Us vs. Them: The Failure of Globalism by Ian Bremmer
Author:Ian Bremmer
Language: eng
Format: epub
Tags: Campaigns & Elections, Diplomacy, Geopolitics, History & Theory, International Relations, Political Ideologies, Political Process, Political Science
Publisher: Penguin Books
Published: 2018-04-24T03:00:00+00:00
INFORMATION
In the twenty-first century, questions of trade and protectionism aren’t limited to goods and services. Data has become an increasingly valuable and strategically important asset. The EU’s General Data Protection Regulation, in effect from May 2018, requires that all companies that process personal data in the European Union follow strict rules on data privacy. Developing countries have gone further with restrictions on government procurement of both software and hardware from foreign companies. Data localization laws in these countries mandate that personal data generated in the country must be stored in the country. In this case, as elsewhere, risk-averse China is leading the way and countries like India, Brazil, Indonesia, Nigeria, and Russia are following, each for its own reasons. In some cases, these laws are intended to bolster national security, prevent espionage, and protect consumers from online criminals. But these rules and laws also restrict the free flow of information across borders and undermine the efficiency of global supply chains just like more traditional forms of protectionism.11
Governments will also build more walls to try to control the flow of more traditional forms of information across and within borders. In Egypt, China, and Turkey, the use of walls is literal, because these three countries imprison more journalists than any other. According to the Committee to Protect Journalists, Egypt jailed 25 journalists in 2016. China imprisoned 38, and Turkey incarcerated 81.12 Around the world, there were 259 journalists in jail at the end of 2016, the highest number since 1990.13 As the supply of bad news rises in line with the inability of governments to cope with looming economic, technological, and cultural changes, we can expect a lot more reporters to end up behind bars. To avoid this fate, many reporters will self-censor.

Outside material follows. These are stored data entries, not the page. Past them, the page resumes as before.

Simulation summary

BeVSi2O6 (C2/c) was studied in r²SCAN+U, where its effective mass of holes at 12° to the a-axis equals 45 m0 and its hole effective mass along the b axis equals 48 m0. Within DFT (r2SCAN), Ca3PuN4 (P2/c) is found to have a magnetization M of 0.00 μ_B/atom. Within DFT (r2SCAN), IrCu8 (I4/mmm) is found to have an average interband ε₂ between 800 and 2500 nm of 39. Within DFT (r2SCAN), SrMg6In6 (Immm) is found to have a width of the hyperbolic region of 0.00 eV and an average interband ε₂ between 800 and 2500 nm of 65. CuAuZn2 (Pmmn) was studied in DFT (r2SCAN), where its minimum Cu–Zn interatomic distance equals 2.66 Å and its minimum Au–Zn interatomic distance equals 2.67 Å. CsCrSe3 (P-1) was studied in r²SCAN+rVV10, where its convex hull distance ΔE_hull equals 92 meV/atom, its atomization energy per atom equals 3.39 eV atom⁻¹ and its mass density equals 4.65 g/cm3. Within hybrid DFT (HSE06), Sm(HSeO3)(SeO3)·2H2O (P212121) (remark: 4f levels left out) is found to have a computed band-gap energy of 6.00 eV. Within DFT (r2SCAN), Pd3AuZn4 (P4/mmm) is found to have a density of states at the Fermi level of 0.26 per eV per atom.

Crystal	Symmetry	Method	Film extinction coefficient at 365 nm	Film n at 365 nm
Ca3AgZn	P2_1/m	r²SCAN, with independent particles	1.57	0.81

[MACE-MPA-0 (machine-learned potential)] tetragonal Ti₂CuRu (P4/mmm, #123): ΔHf = -0.4 eV/atom
[WC] monoclinic NaN₃: ΔHf = -0.1 eV/atom [lab value: NaN3 (R-3m): formation enthalpy 21.7 kJ/mol, or 0.0562 eV/atom (298.15 K)]
[LDA] LuNbO4 (I41/amd): ΔHf = -3.4 eV/atom
[revPBE+D3(BJ)] beta-cristobalite SiO2 (I-42d): ΔHf = -2.7 eV/atom [lab value: SiO2 (phase not stated): formation enthalpy -908.3 kJ/mol, or -3.138 eV/atom (298 K)]
[PET-OMAD-S (machine-learned potential)] LaB6 (Pm-3m): ΔHf = -0.4 eV/atom [lab value: formation enthalpy -400 kJ/mol (cubic hexaboride)]
[LDA] cubic CoVSi (F4̄3m, #216): ΔHf = -0.7 eV/atom
[PET-OMAD-S (machine-learned potential)] tetragonal Ti₄CN₃ (P4/mmm, #123): ΔHf = -1.7 eV/atom
[r2SCAN] trigonal SnPtAuIn (P3m1, #156): ΔHf = -0.4 eV/atom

First-principles data

Formula	Symmetry	System	Method	Remark	Result	measured
In1 K4 Li1 Sn3	Cc, #9	-	DFT-PBE	-	volume 38.0 Å³/atom	-
Co1 Ge1 H2 O4	Fdd2, #43	-	r2SCAN+U	-	energy of formation -1.44 eV/atom	-
Ca1 Co1 O2	Fd-3m, #227	-	DFT-r2SCAN	-	largest atomic moment 2.59 μB; magnetisation 0.77 T; lead of parallel spins over the best other order 5 meV per magnetic atom	-
LaIr3Si2	Imma	-	DFT-r2SCAN	-	energy of formation -1.03 eV/atom	-
Al2 C2 Cr1 V3	P3m1, #156	nonmagnetic calculation	DFT-r2SCAN	-	bulk modulus 190 GPa	-
Ba2 O6 Tb1 V1	Fm-3m, #225	-	DFT-HSE06	4f levels left out	calculated least direct gap 2.89 eV	-
Co1 Ga1 Sc1	Pnma, #62	-	DFT-r2SCAN	-	largest atomic moment 1.25 μB; magnetisation 0.00 T; size of the spin polarisation at Fermi level 0.0 %; lead of parallel spins over the best other order -54 meV per magnetic atom	-
LaFeTh2O6	R-3m	-	r2SCAN+U	-	largest atomic moment 2.92 μB; magnetisation 0.00 T; lead of parallel spins over the best other order -216 meV per magnetic atom	-
Be1 C1 Ca1	Pnma, #62	-	diffusion Monte Carlo on cohesion (with LDA's fixed nodes)	-	cohesive energy by diffusion Monte Carlo 4.31 eV per atom	-
CsMn2F6	Fd-3m	-	DFT-PBE	-	largest atomic moment 3.76 μB; magnetisation 0.68 T; size of the spin polarisation at Fermi level 100 %; lead of parallel spins over the best other order 29 meV per magnetic atom	-
K4 O7 V2	C2/m, #12	-	DFT-r2SCAN	-	volume 17.4 Å³/atom	-
KHoBeF6	P21/m	-	r2SCAN+rVV10	-	volume 12.6 Å³/atom	-
F6 Mn1 Nb1	P-1, #2	-	DFT-r2SCAN	-	volume 14.8 Å³/atom	F6 Mn1 Nb1 (R-3): volume = 15.07 Å³/atom (4 K, diffraction)
Cs3 S4 Ta1	I-43m, #217	-	DFT-HSE06	-	calculated least direct gap 3.67 eV	-
Pu1 Sc4	Amm2, #38	-	DFT-PBE	-	volume 24.9 Å³/atom	-
TlHgF2	P4/nmm	-	DFT-HSE06	-	calculated least direct gap 3.48 eV	-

Zr4InC2Sb in P-6m2, 121Sb nuclear gamma resonance (NGR) spectrum | r2SCAN | isomer shift against InSb (Sb): 0.05 mm/s | quadrupole coupling (Sb): 10.24 mm/s | field gradient Vzz (Sb): -23.4 ×10²¹ V/m² | field gradient's asymmetry (Sb): 0.00
La2SbSe5 in Pbam, 121Sb nuclear gamma resonance (NGR) spectrum | r²SCAN+rVV10 | isomer shift against InSb (Sb): -4.79 mm/s | quadrupole coupling (Sb): 0.97 mm/s | field gradient Vzz (Sb): -2.21 ×10²¹ V/m² | field gradient's asymmetry (Sb): 0.63
Ge3SbTe6 in P21/m, 121Sb nuclear gamma resonance (NGR) spectrum | r²SCAN+rVV10 | isomer shift against InSb (Sb): -4.53 mm/s | quadrupole coupling (Sb): 3.64 mm/s | field gradient Vzz (Sb): -8.29 ×10²¹ V/m² | field gradient's asymmetry (Sb): 0.61
LaPd4Sb in Cmmm, 121Sb nuclear gamma resonance (NGR) spectrum | r2SCAN | isomer shift against InSb (Sb): 2.58 mm/s | quadrupole coupling (Sb): 2.34 mm/s | field gradient Vzz (Sb): -5.33 ×10²¹ V/m² | field gradient's asymmetry (Sb): 0.65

Calculated properties

formula; symmetry; case; theory; computed smallest valence-to-conduction band gap at the same k-point [eV]
W4S3Se5; P3m1; -1% biaxial strain in the (0001) plane; rev-vdW-DF2; 1.160
BN₂Sc; No. 160; at the lattice parameters of InBN₂; HSE06 hybrid DFT; 3.874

crystal, space group, case, functional, remark, result
rhombohedral GaAl6P4As3, "R3m, rhombohedral", -, PET-OMat-S (machine-learned potential), -, elastic constant C44 38.06 GPa; Poisson's ratio (Hill average) 0.254; Vickers hardness (empirical estimate) 6.570 GPa; longitudinal speed of sound in a polycrystal 6.489 km/s; transverse speed of sound in a polycrystal 3.728 km/s; elastic Debye temperature 440.1 K
orthorhombic HfV2C2, "Immm, orthorhombic", -, r²SCAN, -, density 8.400 g/cm³; mean distance to the nearest neighbour 2.062 Å; lattice constant a 3.092 Å; lattice constant b 3.993 Å; lattice constant c 9.747 Å; mean distance from the Hf site to its 4 nearest neighbours 2.261 Å
Cr3N2, R-3m, "-2.4% uniaxial strain along [1-100], other dimensions held", r²SCAN, -, lowest optical phonon at the zone centre (negative if imaginary) 168.3 cm⁻¹
orthorhombic NaIn2I3, "Immm, orthorhombic", ε_biax = -4.5% in the (010) plane, HSE, -, calculated smallest direct gap 2.229 eV
MgInGa4Se8, F-43m, -, HSE, -, density of states within about 0.4 eV of the Fermi level 0.174 states/eV per atom; shear modulus (Hill average) 15.24 GPa; Young's modulus (Hill average) 42.24 GPa; elastic constant C11 67.44 GPa; elastic constant C12 58.84 GPa; elastic constant C44 32.95 GPa
In5N2PSb2, Imm2, -, MACE-MPA-0 (machine-learned potential), -, bulk modulus 57 GPa
trigonal Nb3TiC2Ge2, "P3m1, trigonal", -, r2SCAN+SOC, -, formation energy -0.7 eV/atom
Sb4Se4TeS, P2/m, -, rev-vdW-DF2, -, lowest optical phonon at the zone centre (negative if imaginary) 23.59 cm⁻¹
tetragonal Ba2CaAl, "P4mm, tetragonal", -, HSE, without LO-TO splitting, highest zone-center phonon frequency 189 cm-1
W2STe3, P-3m1, -, LDA, doubtful: it includes the strain energy of another functional's geometry, formation energy -0.3 eV/atom
tetragonal K2CdSnS4, "I-4, tetragonal", -, optB88-vdW, -, mean electron effective mass 0.34 m_e
orthorhombic CaHfO3, "Imma, orthorhombic", -, HSE06+BSE, -, refractive index at 589 nm with excitons 2.115
monoclinic ordered GeS0.5Se1.5, "C2/m, monoclinic", -, BEEF-vdW, doubtful: it includes the strain energy of another functional's geometry, formation energy -0.1 eV/atom
hexagonal SrRh3Ga2, "P6/mmm, hexagonal", -, GGA-PBEsol, -, lowest optical phonon at the zone centre (negative if imaginary) 56.50 cm⁻¹
tetragonal Zr2TaRh, "P4/mmm, tetragonal", -, HSE, -, bulk modulus 161 GPa
tetragonal Nb3Co4Cu, "I4/mmm, tetragonal", constrained to the Nb3Ru4Cu lattice, r²SCAN, -, mean distance to the nearest neighbour 2.633 Å; mean distance from the Co site to its 14 nearest neighbours 2.872 Å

At the r2SCAN+rVV10 level, Fe_6 on clean TiN(100) (best structure from the search, no reaction with the substrate) (remark: this method missed its lab check) shows a per-atom dissociation energy of the supported cluster into isolated adatoms of 0.91 eV, a single-atom removal energy, referenced to an isolated adatom on the surface of 0.96 eV, a ΔE per atom relative to bulk metal of 1.38 eV, a cohesive energy per atom of the adsorbed cluster, including its bonding to the surface, vs. free atoms (positive = bound) of 3.50 eV, a fragmentation energy into adsorbed clusters of 4 and 2 atoms of 1.68 eV and a fragmentation energy into adsorbed clusters of 3 and 3 atoms of 2.59 eV.

According to r2SCAN with semicore states, an O atom (bonded to 3 Ga at 1.85 to 2.25 Å) in amorphous Ga2O3 (defect-free, quenched sample 1) (remark: such values missed their lab check; a learned potential made the glass) has a ¹⁷O QCC (C_Q) of 5.03 MHz.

At the DFT-r2SCAN level, tetragonal VNi<sub>15</sub>Cu<sub>4</sub> (P4/mmm, No. 123) shows a heat of formation of -0.01 eV per atom.
At the DFT-r2SCAN level, orthorhombic YScS<sub>3</sub> (Pnma, No. 62) shows an energy spacing of the two uppermost valence bands of 0.32 eV.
First-principles data

CdIn2SnBr6 (space group P4mm) | r²SCAN+rVV10 | energy separation between the two highest valence bands 1.49 eV
MgMoO$_4$·H$_2$O (space group P-1) | r2SCAN | energy separation between the two highest valence bands 0.00 eV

DFT results

With DFT (PBEsol), we obtain for Ti₄MoN₅ (space group C2/m, #12) (-1% isotropic strain within the (001) plane) an average DOS within approximately ±0.2 eV of the Fermi level of 0.370 states/eV per atom, an elastic strain energy of 3.634 meV atom⁻¹ and a half-trace of the in-plane stress tensor (compression negative) of -6.302 GPa.

Calculations on barium aluminum tantalate (space group P4/mmm, #123) (+2% isotropic strain within the (001) plane) with HSE06@PBE yield a calculated E_g of 2.71 eV.

Experiment gives W (Im-3m) a volume of 15.85 Å³/atom (298 K, diffraction). Calculations on wolfram (space group Im3̄m, #229) with LAK yield a volume of 16.2 Å³/atom.

With PBE+D3(BJ), we obtain for ordered CdS₀.₅Se₀.₅ (space group R3m, #160) (+3% isotropic strain within the (0001) plane) an elastic strain energy of 12.58 meV atom⁻¹ and a half-trace of the in-plane stress tensor (compression negative) of 2.480 GPa.

With PBE+rVV10L, we obtain for PbGeTi2O6 (space group I4mm) (-1% biaxial strain in the (001) plane) (remark: doubtful) an average electron effective mass of 1.27 m₀.

Calculations on GeSiN₂O (space group P2₁, #4) (-2% isotropic strain within the (100) plane) with DFT (PBE) yield an ε_⊥ (normal to the (100) plane) of 1.074 %.

With SevenNet-l3i5 (machine-learned potential), we obtain for Li₂AgHF₂ (space group P3̄m1, #164) (-1.5% isotropic strain within the (0001) plane) a volume of 10.5 Å³/atom.

Calculations on AlBN₂ (space group P3m1, #156) with HSEsol yield a calculated E_g of 2.98 eV.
DFT results

Nb₅SiAs₂ (I4/mcm, no. 140) / PET-MAD-S 1.6 (machine-learned potential) / C44: 59.27 GPa / Poisson's ratio (Voigt–Reuss–Hill average): 0.285 / longitudinal sound speed in the polycrystalline material: 5.839 km/s / polycrystalline transverse sound velocity: 3.202 km/s / ΘD (elastic): 419.4 K
LaRuGe (100) surface (P4/nmm, no. 129), 12.9 Å thin film / r2SCAN+SOC / electronic density of states near the Fermi level (within about 0.2 eV): 0.678 states/eV per atom
Nb₈Sn (110) surface (I4/mmm, no. 139), 13.9 Å thin film / HSE06 hybrid DFT / electronic density of states near the Fermi level (within about 0.2 eV): 0.943 states/eV per atom
B2 PdAl (Pm3̄m, no. 221), Cd substituting for Al (Cd_Al), 1/16 substitution / r2SCAN+rVV10 / electronic density of states near the Fermi level (within about 0.4 eV): 0.316 states/eV per atom
Fe₃Pt (0001) surface (P6₃/mmc, no. 194), 6.4 Å thin film / DFT (PBEsol) / electronic density of states near the Fermi level (within about 0.2 eV): 1.192 states/eV per atom / spin polarization near EF: -59.90 % / max. atomic spin moment ms: 2.838 μ_B
Zr2Ta3C5 (I4/mmm), neutral C vacancy (next to 6 Ta), 50-atom cell / r2SCAN meta-GGA / electronic density of states near the Fermi level (within about 0.4 eV): 0.258 states/eV per atom
SrCaCu₂As₂ (112̄0) surface (P3̄m1, no. 164), 8.3 Å thin film / AM05 / calculated Eg^dir: 0.663 eV
Nb₂O₂F₃ (C2/c, no. 15), Cl substituting for O (Cl_O), 1/8 substitution / HSE06 hybrid DFT (remark: doubtful: a missing or small moment may come from starting with too little spin, or none) / electronic density of states near the Fermi level (within about 0.4 eV): 0.125 states/eV per atom
Ga₃BAs₄ (P1, no. 1), Hg substituting for B (Hg_B), 1/4 substitution / DFT-LDA (remark: doubtful: it includes the strain energy of another functional's geometry) / ΔE_sub: -0.37 eV
C40 NbGe₂ / OFR2 (remark: doubtful: it includes the strain energy of another functional's geometry) / ΔHf: -0.34 eV atom⁻¹; vs experiment: formation enthalpy = -87.1 kJ/mol, or -0.301 eV/atom (hexagonal, 298 K, derived from disproportionation temperature and thermodynamic data)
Mg5AgZn2 (I4/mcm), Cd substituting for Zn, 12.5% Cd / WC / electronic density of states near the Fermi level (within about 0.4 eV): 0.323 states/eV per atom
Ga₃NP₂ (I4̄m2, no. 119), neutral interstitial Ga (Gaᵢ), 30-site supercell / DFT (PBEsol) (remark: doubtful: the moment doesn't fit the electron count, so bands are partly filled on this k-mesh) / M_tot per cell: 0.775 μ_B / max. atomic spin moment ms: 0.096 μ_B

Instead of imprisoning individual journalists, it’s often much more efficient to simply shut down the growing number of media outlets that report the news in ways that state officials don’t like. To choose one of dozens of possible examples, in May 2017 the Egyptian government abruptly announced it had shut down twenty-one news websites that had been critical of the government. These websites were accused, predictably, of “spreading lies” and “supporting terrorism.”14 Among these websites was Al-Jazeera, a state-dominated news network based in Qatar that had frightened and angered governments across North Africa and the Middle East in 2011, first with coverage of the story of Tunisian vegetable vendor Mohammed Bouazizi and then of the advance across the region of the Arab Spring. Less than two weeks after Egypt banned these twenty-one sites, Saudi Arabia, the United Arab Emirates, Egypt, and Bahrain took the unprecedented step of severing all ties with Qatar, which they accused of supporting terrorist groups. Quarantine the reporter, quarantine the media outlet he works for, and, if possible, quarantine the government that backs them.
But journalists and websites are far from the only sources of information that the state might consider dangerous. Nongovernmental organizations that champion political, economic, and social reform have been shuttered in Russia, China, and even India.